# Damping coefficient physical meaning

So I decided to calculate damping coefficient. I will make a mass on a string oscillate in a water (somehow) and then using camera will plot the graph of time versus altitude.

Now I know that the maximum altitude points together forms another line (exponential), which slope, when linearised, will give me the damping coefficient. My question is - where could I use this coefficient, what would be its practical value and is there anyway I could compare it with something just so it doesn't look completely random?

It sounds like you are dealing with a second-order system based on the oscillatory nature you described. The governing equation for your system is simply,

$$\frac{1}{\omega_n^2}\ddot{y} + \frac{2 \zeta }{\omega_n} \dot{y} + y = K F(t)$$

where $y$ is the displacement, $\omega_n$ is the natural frequency, $\zeta$ is the damping coefficient, $K$ is the sensitivity, and $F(t)$ is the forcing input function to your system, respectively. The value of $\zeta$ is going to govern the response of your system. For instance, here is a classic chart that demonstrates the response of a second-order system from a unit step input. Notice the varying degree of behavior based on the different damping coefficients $\zeta$ for each system. If $\zeta = 0$, the system is undamped and the step input will simply send the system into undamped free oscillation. If $0 < \zeta < 1$ we call the system underdamped and we observe prolonged oscillatory motion as the system returns to the value of the step input. If $\zeta = 1$ the system is critically damped, and there are no observed oscilations from a step input. Lastly, if $\zeta > 1$ then the system is overdamped. From a step input, you can easily determine the systems damping coefficient as you mentioned. It is termed the logarithmic decrement method and is given by,

$$\zeta = \frac{\ln (y_1/y_2)}{\sqrt[]{4\pi^2 + \ln\left(y_1/y_2\right)^2}}$$

It is not entirely clear what your goal is with this setup. Are you setting up a pendulum system in water? That was my take away, but I may have misunderstood your description. If so, then I would anticipate a damping coefficient $\zeta$ to be less than 1, but probably on the high end near unity. Say $\zeta \approx 0.7-0.9$. Water is a fairly viscous fluid and the viscous dissipation will be large, but probably not enough to critically damp or even overdamp the system.

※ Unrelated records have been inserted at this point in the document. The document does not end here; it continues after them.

Computed values

hexagonal KBeSb (P-6m2, #187) | HSE06 hybrid DFT (remark: without LO-TO splitting) | top zone-centre optical mode 513 cm^-1
AlP (P42/mnm), +3% biaxial strain in the (100) plane | GGA-PBEsol (remark: without LO-TO splitting) | top zone-centre optical mode 435 cm^-1
trigonal Ga<sub>3</sub>P<sub>2</sub>As (P3m1, #156), -0.75% biaxial strain in the (0001) plane | GGA-PBEsol (remark: without LO-TO splitting) | top zone-centre optical mode 368 cm^-1
SrHgSi (P63/mmc) | SOGGA (remark: without LO-TO splitting) | top zone-centre optical mode 275 cm^-1
trigonal ordered Mg<sub>0.5</sub>Cd<sub>0.5</sub>S (P3m1, #156), -3% uniaxial strain along [1-100], other dimensions held | CHGNet 0.3.0+D3(BJ) (machine-learned potential) (remark: without LO-TO splitting) | top zone-centre optical mode 300 cm^-1
trigonal ordered InP<sub>0.25</sub>As<sub>0.75</sub> (P3m1, #156) | BEEF-vdW (remark: without LO-TO splitting) | top zone-centre optical mode 292 cm^-1
orthorhombic Hf<sub>3</sub>Au<sub>6</sub>Zn<sub>2</sub>Ga (Immm, #71) | r2SCAN meta-GGA (remark: without LO-TO splitting) | top zone-centre optical mode 151 cm^-1
VMnIn2 (F-43m) | HISS (remark: without LO-TO splitting) | top zone-centre optical mode 139 cm^-1
Mg2Hg3S4Te (R3m) | BLYP+D3 (remark: without LO-TO splitting) | top zone-centre optical mode 381 cm^-1
CdSe (Fm-3m), -2.4% biaxial strain in the (110) plane | GGA-PBEsol (remark: without LO-TO splitting) | top zone-centre optical mode 136 cm^-1 [lab value: unstrained CdSe (wurtzite, P63mc): zone-centre TO phonon 169.1 cm⁻¹ (A1, Raman)]
orthorhombic Cd<sub>3</sub>Se<sub>2</sub>Te (Pmm2, #25) | r2SCAN meta-GGA (remark: without LO-TO splitting) | top zone-centre optical mode 188 cm^-1
trigonal MgCd<sub>2</sub>Zn<sub>3</sub>Se<sub>6</sub> (P3m1, #156), on the lattice of MgCd2Zn3S6 | GGA-PBEsol (remark: without LO-TO splitting) | top zone-centre optical mode 380 cm^-1
cubic KSrRhH<sub>6</sub> (F-43m, #216), +1% biaxial strain in the (110) plane | r²SCAN+D3(BJ)-ATM (remark: without LO-TO splitting) | top zone-centre optical mode 1902 cm^-1
CuGaSn (F-43m) | N12 (remark: without LO-TO splitting) | top zone-centre optical mode 163 cm^-1
trigonal MoPt<sub>2</sub>Au<sub>2</sub> (P-3m1, #164), +2% uniaxial strain along [1-100], other dimensions held | r2SCAN meta-GGA (remark: without LO-TO splitting) | top zone-centre optical mode 229 cm^-1
rhombohedral SrCaNCl (R-3m, #166) | HSE06 hybrid DFT (remark: without LO-TO splitting) | top zone-centre optical mode 490 cm^-1
orthorhombic Cu<sub>2</sub>HgTe<sub>2</sub> (Pmmn, #59) | GGA-PBEsol (remark: without LO-TO splitting) | top zone-centre optical mode 169 cm^-1
orthorhombic In<sub>5</sub>Sb<sub>3</sub>Se<sub>3</sub> (Pmm2, #25) | r2SCAN meta-GGA (remark: without LO-TO splitting) | top zone-centre optical mode 236 cm^-1
tetragonal LaPdZnSi<sub>2</sub> (I-4m2, #119), on the lattice of LaPdZnGe2 | r2SCAN meta-GGA (remark: without LO-TO splitting) | top zone-centre optical mode 329 cm^-1
rhombohedral ordered Mg<sub>0.4</sub>Hg<sub>0.4</sub>Zn<sub>0.2</sub>S (R3m, #160) | GGA-PBEsol (remark: without LO-TO splitting) | top zone-centre optical mode 385 cm^-1
In4NAs3 (P3m1) | GGA-PBEsol (remark: without LO-TO splitting) | top zone-centre optical mode 487 cm^-1
MnCo2Ga3 (P4/mmm) | PET-OMat-S (machine-learned potential) (remark: without LO-TO splitting) | top zone-centre optical mode 246 cm^-1
monoclinic MgAu<sub>2</sub>F<sub>8</sub> (C2/m, #12) | HSE06+D3(BJ) (remark: without LO-TO splitting) | top zone-centre optical mode 639 cm^-1
monoclinic RhCuTe<sub>4</sub> (P2/m, #10), -0.8% uniaxial strain along [100] | r2SCAN meta-GGA (remark: without LO-TO splitting) | top zone-centre optical mode 223 cm^-1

If you are considering oscillating the mass up and down in the water, then you will most likely be providing some form of a sinusoidal input. In this case the response of your system for different values of $\zeta$ will look similar to these classic forced vibration charts. The main takeaway for you is how $\zeta$ changes important features of the behavioral response like the magnitude ratio (amplitude response of your system) and the phase shift. However, this is all dependent on what is your goal of your system.

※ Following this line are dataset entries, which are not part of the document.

Calculated properties

## tetragonal BaO3Ti, Zn replacing Ba
HSE06 hybrid DFT results
remark: the perfect host is probably unstable at 0 K; a charge may not be stable; the carriers may be the host's own; the host's gap is unsure
(3+/4+) level relative to the valence band maximum: 0.20 eV
(3+/4+) level's depth below the conduction band minimum: 3.17 eV

## monoclinic As2Se3, Mo replacing As, on the 4e site with 3 Se neighbours at a mean 2.43 Å
DD-RSH-CAM results
remark: a lower state may be missing; less sure for a partly filled d or f shell; a charge may not be stable
(1+/2+) level relative to the valence band maximum: 0.05 eV
(1+/2+) level's depth below the conduction band minimum: 2.14 eV

## Al7BN8 (No. 8), As replacing Al, an ordered alloy, on the 4b site with 4 N neighbours at a mean 1.90 Å
G₀W₀@r2SCAN + r2SCAN relaxation energies results
remark: the host's gap may be too narrow; not converged with the cell's size; not checked against measurements
(2-/0) level relative to the valence band maximum: 4.62 eV

## Al3N4Y (No. 8), Ti replacing Al, an ordered alloy, on the 2a site with 4 N neighbours at a mean 1.95 Å
DD-RSH-CAM results
remark: less sure for a partly filled d or f shell; this method missed its lab check
(0/1+) level relative to the valence band maximum: 3.22 eV
(0/1+) level's depth below the conduction band minimum: 1.05 eV

## AlN, Pt replacing Al, in its lowest form at each charge
r2SCAN meta-GGA results
remark: not checked against measurements
(1-/0) level relative to the valence band maximum: 2.40 eV
pressure coefficient of the (0/-1) transition level relative to the valence band maximum: 6 meV/GPa
pressure coefficient of EC − ε(0/-1): 36 meV/GPa

## beta-N4Si3 (No. 176), Re replacing Si, net spin 2 μB at charge +1 and 1 μB at charge 0
HISS results
remark: this method missed its lab check
(0/1+) level relative to the valence band maximum: 2.56 eV
(0/1+) level's depth below the conduction band minimum: 4.07 eV

## Pd on Pt's site in free-standing monolayer 1T-PtSe2
HSE06 hybrid DFT results
remark: such values missed their lab check
(1-/0) level relative to the valence band maximum: 1.88 eV
(1-/0) level's depth below the conduction band minimum: 0.10 eV
(0/-1) charge transition level relative to the vacuum level: -4.26 eV

## GeSi3 (No. 115), Cu replacing Ge, an ordered alloy
r2SCAN with HSE06 band edges results
remark: less sure for a partly filled d or f shell; a charge may not be stable; this method missed its lab check
(2-/1-) level relative to the valence band maximum: 0.90 eV
(2-/1-) level's depth below the conduction band minimum: 0.02 eV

Any formula or constant of Physics is practically used to predict (or explain/verify) a physical phenomenon. So your coefficient can be used for the same purpose, e.g. you do the experiment again, and you can predict the outcome from beforehand, in the limits of errors.

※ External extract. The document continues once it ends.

Calculations on O segregated to the Σ75 (3 $\bar{4}$ 0)/(2 $\bar{1}$1 10) asymmetric grain boundary (52.2°) in fcc Rh (lowest arrangement found, 1.85 solute atoms per nm²) with RPBE (remark: not checked against measurements; the solute changed the boundary's structure) yield a segregation energy from its most stable site in bulk Rh, mean per solute atom (negative if bound) of -1.74 eV.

To get a simpler picture of damping, imagine a block attached to a string. The block is oscillating horizontally on a rough surface. The friction will damp the motion; try to get the picture. There is one difference though, here the damping force is mostly independent of velocity (kinetic friction), whereas the damping force in the water will depend on velocity. That's actually the reason that it appears more 'random'.

The damping coefficient for a vibrating system usually depends on many physical properties of the system and is very difficult to predict from first principles.

In your experiment you could try to compare it with the drag force on a long cylinder moving through the fluid. If you measure the vibration frequency and amplitude, you can calculate the relative velocity of the string and the fluid - but the usual formulas for drag force assume the that flow is steady, which is not true for your vibrating string.

Often, a useful way to interpret the effect of damping is to look at the rate at which energy is being dissipated from the vibrating system.

It might be interesting to do the experiment for different vibration frequencies (e.g. change the tension in the string) different diameters of the string, and fluids with different densities and viscosities (including air, as well as liquids). You might find there is a useful relationship between the damping coefficient and something analogous to Reynolds number - you will have to decide how to define an "average Reynolds number" for the non-steady-state motion.